More Sex, Less Housework: Science Rules!

Guys, listen: do you think that folding the laundry and dusting lampshades will earn you bonus points you can redeem in bed?

Think again.

A new study published in the February issue of American Sociological Review indicates that couples have more sex when the men stick to “manly” chores such as cutting the grass, fixing the car and brandishing a shotgun while shouting at neighborhood teens to “get off my lawn!”

The flip-side appears to hold true as well: when women stick to laundry and cooking and and other traditionally female jobs, couples are more likely to end the day with a romp between the (nicely washed and pressed) sheets.

Says the study: “Men or women may, in essence, be turned on (however indirectly) when partners in a marriage do more gender-traditional work.”

There might be a catch, though.

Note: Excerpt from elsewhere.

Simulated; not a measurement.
{"formula": "CrRhP", "space_group": "Pnma", "property": "plasma frequency and Fermi velocity", "method": {"name": "r²SCAN", "program": "The DFT code and BoltzTraP2 26.3.1", "known_error": "In our tests on 28 metals, its plasma frequencies missed the measured ones by 13% in the median and were mostly too high, most of all in the magnets Fe and FeSn, at 1.7 and 2.6 times the measured."}, "notes": ["BoltzTraP2 interpolated the bands from 476 irreducible k-points. The sums over the Fermi surface are at 300 K, without spin–orbit coupling, averaged over magnetic domains. The plasma frequency is Drude's, unscreened. All electrons are taken to have one mean free path λ, which isn't calculated. Correlations that make electrons heavier are left out.", "These are the figures of the magnetic order that is given, and can change much with that order.", "The remaining notes are on the crystal's structure and ground state.", "r²SCAN can give a metal moments that are too large, or that the real one lacks, and can choose the wrong order.", "r²SCAN's large moments on Cr made several metals' volumes over 5% too large in our tests."], "caution": "Some of these results are doubtful; see the notes after them.", "structure": {"cell": {"a": 6.184, "b": 3.674, "c": 7.107}, "sites": [["Cr", "4c", 0.0239, 0.25, 0.1612], ["Rh", "4c", 0.1516, 0.25, 0.5701], ["P", "4c", 0.2687, 0.25, 0.8747]], "relaxed_in": "r²SCAN", "starting_structure": "a calculated one from the Open Quantum Materials Database"}, "values": {"plasma_frequency_eV": 0.64, "rms_fermi_velocity_1e5_m_per_s": 1.41, "resistivity_times_mean_free_path_1e-16_ohm_m2": 203, "lowest_plasma_frequency_eV": 0.61, "highest_plasma_frequency_eV": 0.66, "resistivity_times_mean_free_path_along_best_axis_1e-16_ohm_m2": 181, "resistivity_times_mean_free_path_along_worst_axis_1e-16_ohm_m2": 239}, "ground_state": {"method": "r²SCAN", "program": "dft", "energy_above_hull_meV_per_atom": 0, "magnetic_order": "antiferromagnetic"}, "notes_on_the_results": {"notes": ["The plasma frequency is 0.66 eV along a, 0.65 along c and 0.61 along b, with a root mean square of 0.64. On their own k-mesh, these sums have 0.11 states per eV and atom at the Fermi level.", "The resistivity times λ is 181 × 10⁻¹⁶ Ω m² along b, 197 along a and 239 along c, with a harmonic mean of 203.", "In this method it has few carriers, whose number rests on a slight overlap of the bands, so these figures are only rough.", "The remaining notes are on the crystal's structure and ground state.", "In its magnetic order, a distortion shifts atoms by up to 0.03 Å, which is averaged out in the structure that is given.", "The ground state's bands, in r²SCAN, touch or overlap only slightly, and that functional can close a real gap."]}, "run_times": {"this_property": ["r²SCAN single point with band energies, 6 runs (24 atoms, 294 k-points, spin-polarised): from 52 s (bands at 72 k-points) to 2.6 min (bands at 320 k-points) on 16 vCPUs (AMD EPYC), summing to 10 min.", "BoltzTraP2, band interpolation and Boltzmann transport, 3 runs (24 atoms, 16 bands): from 3 s (72 irreducible k-points) to 4 s (476 irreducible k-points) on 4 vCPUs (Intel Xeon), summing to 10 s.", "Together these used 2.8 vCPU-hours."]}}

The study is based on data compiled a couple of decades ago, when gender roles were different and men weren’t generally expected to help out with the cooking and cleaning. While the researchers say little has likely changed since then, other experts disagree.

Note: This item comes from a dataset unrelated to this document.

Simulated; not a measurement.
{"formula": "Pd8AsTe2", "space_group": "C2/m", "property": "electric field gradients and quadrupole couplings", "method": {"name": "r²SCAN", "program": "dft", "known_error": "In our tests on 74 crystals, 83 quadrupole couplings of various elements lay typically 10% from the measured ones, and within 25% four times in five, though small ones can be far off."}, "notes": ["The gradients are for atoms at rest. Vzz is the tensor's principal value of largest size. A coupling is the size of eQVzz/h, for the isotope's tabulated quadrupole moment Q (Stone, IAEA, INDC(NDS)-0833, 2021). A site's number counts its element's sites in the structure's order.", "Spin–orbit coupling is left out, which can move the gradients at and beside Te. In our tests it moved some heavy elements' by next to nothing, and Bi's in Bi₂Se₃ by over half."], "caution": "Some of these results are doubtful; see the notes after them.", "values": {"sites": {"Pd1": {"Vzz_1e21_V_per_m2": null}, "Pd2": {"Vzz_1e21_V_per_m2": null}, "Pd3": {"Vzz_1e21_V_per_m2": null}, "Pd4": {"Vzz_1e21_V_per_m2": null}, "As": {"Vzz_1e21_V_per_m2": 4.71, "asymmetry": 0.79, "Vzz_axis": "at 55° to its shortest bond (to Pd)", "isotope": "75As", "quadrupole_coupling_size_MHz": 35.4, "highest_NQR_line_MHz": 19.4}, "Te": {"Vzz_1e21_V_per_m2": -5.95, "asymmetry": 0.84}}}, "structure": {"cell": {"a": 14.309, "b": 4.289, "c": 6.664, "beta": 115}, "sites": [["Pd", "4i", 0.0803, 0, 0.4193], ["Pd", "4i", 0.1694, 0, 0.941], ["Pd", "4i", 0.3082, 0, 0.7092], ["Pd", "4i", 0.467, 0, 0.1665], ["As", "2a", 0, 0, 0], ["Te", "4i", 0.3293, 0, 0.334]], "relaxed_in": "r²SCAN", "starting_structure": "a calculated one from the Alexandria database"}, "ground_state": {"method": "r²SCAN", "program": "dft", "energy_above_hull_meV_per_atom": 36, "magnetic_order": "none"}, "notes_on_the_results": {"notes": ["In 10²¹ V/m², Vzz comes out as −5.79 (asymmetry 0.77) at Pd1, +2.58 (asymmetry 0.07) at Pd2, −1.83 (asymmetry 0.02) at Pd3 and −3.09 (asymmetry 0.02) at Pd4. That isn't given as a value, since it's what is left of large parts that cancel, on which our codes have disagreed.", "By Löwdin's projections, As's p orbital along the axis of Vzz holds 1.15 electrons, and the two across it 1.18 each on average. These counts move charge from anions to cations, so they compare only between sites with like neighbours, and to about 0.03 electron. In our tests an imbalance of under 0.2 electron followed the gradient poorly.", "At Te, a coarser mesh of k-points may change the gradient by up to a quarter, or by 0.04 × 10²¹ V/m² where it is small.", "Where the asymmetry is near 1, Vzz's sign and axis say little."]}, "run_times": {"this_property": ["r²SCAN single point with electric field gradients, 2 runs (11 atoms): 16 s (480 k-points) and 25 s (1,024 k-points) on 16 vCPUs (AMD EPYC).", "r²SCAN single point (11 atoms, 480 k-points): 26 s on 16 vCPUs (Intel Xeon).", "Together these used 18 vCPU-minutes."]}}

Another catch: if you stick solely to “manly” duties and eschew housework, the resulting sex might not be as fun.

According to the study: “When men do more housework, wives’ perceptions of fairness and marital satisfaction tend to rise,” resulting in better sex and — here’s a shocker — fewer divorces.

So mow the lawn, change the oil, use power tools, grunt. But if you want to really get it done in bed, try throwing a load of whites in the wash and sewing on your own damn button.